Find each line below where the word "orthorhombic" occurs, and copy it.

+ + + +

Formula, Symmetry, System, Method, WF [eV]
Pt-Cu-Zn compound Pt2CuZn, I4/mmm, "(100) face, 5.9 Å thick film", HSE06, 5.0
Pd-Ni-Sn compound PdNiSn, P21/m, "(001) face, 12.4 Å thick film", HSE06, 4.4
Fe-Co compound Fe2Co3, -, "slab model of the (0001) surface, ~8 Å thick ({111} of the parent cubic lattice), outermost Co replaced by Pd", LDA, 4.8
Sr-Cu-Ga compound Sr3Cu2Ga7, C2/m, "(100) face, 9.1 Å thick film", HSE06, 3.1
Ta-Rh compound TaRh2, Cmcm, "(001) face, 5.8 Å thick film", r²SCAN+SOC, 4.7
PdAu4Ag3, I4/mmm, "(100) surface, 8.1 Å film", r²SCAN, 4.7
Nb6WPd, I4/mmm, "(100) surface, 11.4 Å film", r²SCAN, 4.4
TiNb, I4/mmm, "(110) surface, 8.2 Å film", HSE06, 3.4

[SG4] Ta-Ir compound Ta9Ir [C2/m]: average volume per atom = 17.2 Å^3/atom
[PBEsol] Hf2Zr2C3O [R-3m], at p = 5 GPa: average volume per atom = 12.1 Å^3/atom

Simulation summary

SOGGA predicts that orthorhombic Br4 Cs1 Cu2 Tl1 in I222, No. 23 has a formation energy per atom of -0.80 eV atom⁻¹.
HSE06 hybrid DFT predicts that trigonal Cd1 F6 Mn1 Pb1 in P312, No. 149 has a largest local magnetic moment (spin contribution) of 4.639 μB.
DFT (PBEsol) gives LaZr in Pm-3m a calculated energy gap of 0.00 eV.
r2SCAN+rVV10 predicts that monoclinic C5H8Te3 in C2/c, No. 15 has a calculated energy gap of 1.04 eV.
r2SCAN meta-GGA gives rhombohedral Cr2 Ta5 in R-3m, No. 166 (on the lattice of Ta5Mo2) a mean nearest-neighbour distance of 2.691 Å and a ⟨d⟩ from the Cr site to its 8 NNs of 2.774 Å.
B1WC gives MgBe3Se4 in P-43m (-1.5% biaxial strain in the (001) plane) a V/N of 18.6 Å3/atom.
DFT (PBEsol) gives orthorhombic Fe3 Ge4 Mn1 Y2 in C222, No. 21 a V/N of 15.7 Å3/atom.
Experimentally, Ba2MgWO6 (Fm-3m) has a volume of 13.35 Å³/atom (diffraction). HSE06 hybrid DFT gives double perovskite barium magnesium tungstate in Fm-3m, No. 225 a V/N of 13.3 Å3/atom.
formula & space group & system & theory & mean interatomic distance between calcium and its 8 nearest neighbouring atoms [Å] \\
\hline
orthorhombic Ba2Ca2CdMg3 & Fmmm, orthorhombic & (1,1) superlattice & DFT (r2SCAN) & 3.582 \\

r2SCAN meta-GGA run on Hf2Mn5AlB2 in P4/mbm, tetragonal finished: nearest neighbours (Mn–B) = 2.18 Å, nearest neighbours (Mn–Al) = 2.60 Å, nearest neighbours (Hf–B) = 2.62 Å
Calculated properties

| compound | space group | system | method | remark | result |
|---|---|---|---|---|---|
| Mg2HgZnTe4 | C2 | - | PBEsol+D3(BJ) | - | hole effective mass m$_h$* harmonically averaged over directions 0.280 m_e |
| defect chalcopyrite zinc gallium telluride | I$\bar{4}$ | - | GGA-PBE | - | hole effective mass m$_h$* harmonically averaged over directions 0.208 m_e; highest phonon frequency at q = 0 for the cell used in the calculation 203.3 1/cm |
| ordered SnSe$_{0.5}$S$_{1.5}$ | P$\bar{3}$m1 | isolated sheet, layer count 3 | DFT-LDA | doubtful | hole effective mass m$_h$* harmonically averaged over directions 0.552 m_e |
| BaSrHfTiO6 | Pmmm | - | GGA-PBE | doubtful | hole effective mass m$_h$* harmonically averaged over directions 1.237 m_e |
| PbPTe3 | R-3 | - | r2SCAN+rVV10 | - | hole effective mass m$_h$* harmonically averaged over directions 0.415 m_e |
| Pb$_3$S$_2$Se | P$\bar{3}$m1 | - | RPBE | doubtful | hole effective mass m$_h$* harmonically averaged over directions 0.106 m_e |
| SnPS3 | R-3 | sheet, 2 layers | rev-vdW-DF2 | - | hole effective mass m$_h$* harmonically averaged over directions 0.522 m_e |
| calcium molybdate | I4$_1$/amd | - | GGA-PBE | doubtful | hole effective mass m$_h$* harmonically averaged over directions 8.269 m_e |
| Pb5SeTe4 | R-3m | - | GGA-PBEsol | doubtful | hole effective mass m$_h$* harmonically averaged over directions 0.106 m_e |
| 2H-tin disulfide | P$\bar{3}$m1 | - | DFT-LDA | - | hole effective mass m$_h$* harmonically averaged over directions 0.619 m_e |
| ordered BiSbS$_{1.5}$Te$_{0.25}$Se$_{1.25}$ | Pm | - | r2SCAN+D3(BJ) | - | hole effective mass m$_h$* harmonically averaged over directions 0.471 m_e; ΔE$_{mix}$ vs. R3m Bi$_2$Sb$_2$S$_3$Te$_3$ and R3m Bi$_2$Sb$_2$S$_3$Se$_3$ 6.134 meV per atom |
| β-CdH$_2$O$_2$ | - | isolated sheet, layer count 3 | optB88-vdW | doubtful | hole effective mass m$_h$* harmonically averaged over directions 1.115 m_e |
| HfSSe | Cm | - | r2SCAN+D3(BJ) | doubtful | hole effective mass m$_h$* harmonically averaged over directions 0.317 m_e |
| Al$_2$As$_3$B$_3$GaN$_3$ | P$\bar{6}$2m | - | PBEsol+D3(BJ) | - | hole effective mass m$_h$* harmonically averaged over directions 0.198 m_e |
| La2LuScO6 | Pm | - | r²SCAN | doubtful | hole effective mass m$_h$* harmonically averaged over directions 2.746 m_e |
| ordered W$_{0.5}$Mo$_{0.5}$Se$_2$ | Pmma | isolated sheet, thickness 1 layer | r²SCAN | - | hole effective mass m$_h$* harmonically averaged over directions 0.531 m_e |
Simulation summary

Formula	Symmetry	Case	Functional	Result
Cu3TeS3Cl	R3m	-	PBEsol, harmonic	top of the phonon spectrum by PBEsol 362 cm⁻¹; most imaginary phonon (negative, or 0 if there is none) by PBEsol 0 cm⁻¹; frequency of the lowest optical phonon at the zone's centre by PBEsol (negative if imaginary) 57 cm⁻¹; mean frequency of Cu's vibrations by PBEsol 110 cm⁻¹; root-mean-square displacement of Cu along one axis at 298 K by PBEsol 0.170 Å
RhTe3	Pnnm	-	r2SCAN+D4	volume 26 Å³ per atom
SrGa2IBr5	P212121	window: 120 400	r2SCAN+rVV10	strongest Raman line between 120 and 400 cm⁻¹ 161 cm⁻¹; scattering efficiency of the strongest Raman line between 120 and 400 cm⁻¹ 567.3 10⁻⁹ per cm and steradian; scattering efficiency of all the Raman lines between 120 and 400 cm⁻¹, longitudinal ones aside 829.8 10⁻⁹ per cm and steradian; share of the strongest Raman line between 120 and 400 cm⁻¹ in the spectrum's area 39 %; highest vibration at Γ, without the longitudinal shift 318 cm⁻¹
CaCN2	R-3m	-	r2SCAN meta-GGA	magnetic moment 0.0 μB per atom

+ + + +

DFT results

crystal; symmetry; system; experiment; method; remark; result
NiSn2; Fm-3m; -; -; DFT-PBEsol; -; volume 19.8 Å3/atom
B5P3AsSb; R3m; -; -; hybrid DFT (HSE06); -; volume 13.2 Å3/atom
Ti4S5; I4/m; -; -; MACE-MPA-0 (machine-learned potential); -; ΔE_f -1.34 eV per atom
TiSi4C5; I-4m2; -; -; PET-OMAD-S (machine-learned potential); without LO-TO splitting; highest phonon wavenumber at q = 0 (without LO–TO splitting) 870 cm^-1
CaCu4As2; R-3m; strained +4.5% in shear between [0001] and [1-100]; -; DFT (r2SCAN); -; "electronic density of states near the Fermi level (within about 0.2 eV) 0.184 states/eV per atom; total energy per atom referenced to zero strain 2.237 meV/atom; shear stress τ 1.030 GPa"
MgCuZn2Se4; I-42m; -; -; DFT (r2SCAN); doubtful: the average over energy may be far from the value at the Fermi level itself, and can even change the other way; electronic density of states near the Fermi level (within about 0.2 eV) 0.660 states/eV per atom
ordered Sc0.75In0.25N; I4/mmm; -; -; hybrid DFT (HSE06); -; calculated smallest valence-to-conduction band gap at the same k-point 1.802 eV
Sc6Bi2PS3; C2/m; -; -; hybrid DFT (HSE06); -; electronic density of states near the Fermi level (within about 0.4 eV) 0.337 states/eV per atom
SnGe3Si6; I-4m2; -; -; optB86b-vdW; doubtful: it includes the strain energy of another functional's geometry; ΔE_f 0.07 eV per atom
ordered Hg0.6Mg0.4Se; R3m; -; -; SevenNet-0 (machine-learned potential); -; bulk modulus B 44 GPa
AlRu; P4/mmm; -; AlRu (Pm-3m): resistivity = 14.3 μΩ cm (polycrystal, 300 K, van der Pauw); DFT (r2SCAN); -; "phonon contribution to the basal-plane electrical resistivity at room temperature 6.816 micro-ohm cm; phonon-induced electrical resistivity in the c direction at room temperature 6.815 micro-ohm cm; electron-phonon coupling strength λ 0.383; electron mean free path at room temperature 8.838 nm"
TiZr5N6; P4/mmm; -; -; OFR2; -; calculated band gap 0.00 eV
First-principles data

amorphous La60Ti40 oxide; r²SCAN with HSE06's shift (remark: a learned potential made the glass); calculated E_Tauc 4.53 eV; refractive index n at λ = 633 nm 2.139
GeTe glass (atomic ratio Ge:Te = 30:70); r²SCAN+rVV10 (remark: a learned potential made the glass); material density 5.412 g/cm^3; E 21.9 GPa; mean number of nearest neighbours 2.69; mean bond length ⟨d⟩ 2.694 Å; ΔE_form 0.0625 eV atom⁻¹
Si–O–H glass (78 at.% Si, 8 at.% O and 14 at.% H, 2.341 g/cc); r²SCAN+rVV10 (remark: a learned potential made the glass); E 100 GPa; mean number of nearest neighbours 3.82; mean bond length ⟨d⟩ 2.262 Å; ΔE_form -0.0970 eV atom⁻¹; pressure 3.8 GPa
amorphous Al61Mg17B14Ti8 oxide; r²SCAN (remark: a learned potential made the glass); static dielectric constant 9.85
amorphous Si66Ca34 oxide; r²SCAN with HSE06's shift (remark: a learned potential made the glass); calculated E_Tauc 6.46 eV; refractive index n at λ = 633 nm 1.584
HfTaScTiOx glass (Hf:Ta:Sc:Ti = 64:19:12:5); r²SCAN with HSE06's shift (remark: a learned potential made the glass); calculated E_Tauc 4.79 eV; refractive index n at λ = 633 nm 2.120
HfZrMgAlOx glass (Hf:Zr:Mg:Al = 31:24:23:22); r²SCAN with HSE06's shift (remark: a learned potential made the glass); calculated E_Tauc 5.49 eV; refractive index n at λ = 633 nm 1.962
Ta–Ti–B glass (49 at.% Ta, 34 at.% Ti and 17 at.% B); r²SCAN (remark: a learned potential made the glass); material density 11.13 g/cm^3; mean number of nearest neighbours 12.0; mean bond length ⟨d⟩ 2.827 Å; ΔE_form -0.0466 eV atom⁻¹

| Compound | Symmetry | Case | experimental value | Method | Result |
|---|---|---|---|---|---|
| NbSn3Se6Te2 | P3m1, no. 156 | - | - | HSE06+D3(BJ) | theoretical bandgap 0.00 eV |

+ + + +

◆ ANSWER FOR THE TASK
SOGGA predicts that orthorhombic Br4 Cs1 Cu2 Tl1 in I222, No. 23 has a formation energy per atom of -0.80 eV atom⁻¹.
DFT (PBEsol) gives orthorhombic Fe3 Ge4 Mn1 Y2 in C222, No. 21 a V/N of 15.7 Å3/atom.
orthorhombic Ba2Ca2CdMg3 & Fmmm, orthorhombic & (1,1) superlattice & DFT (r2SCAN) & 3.582 \\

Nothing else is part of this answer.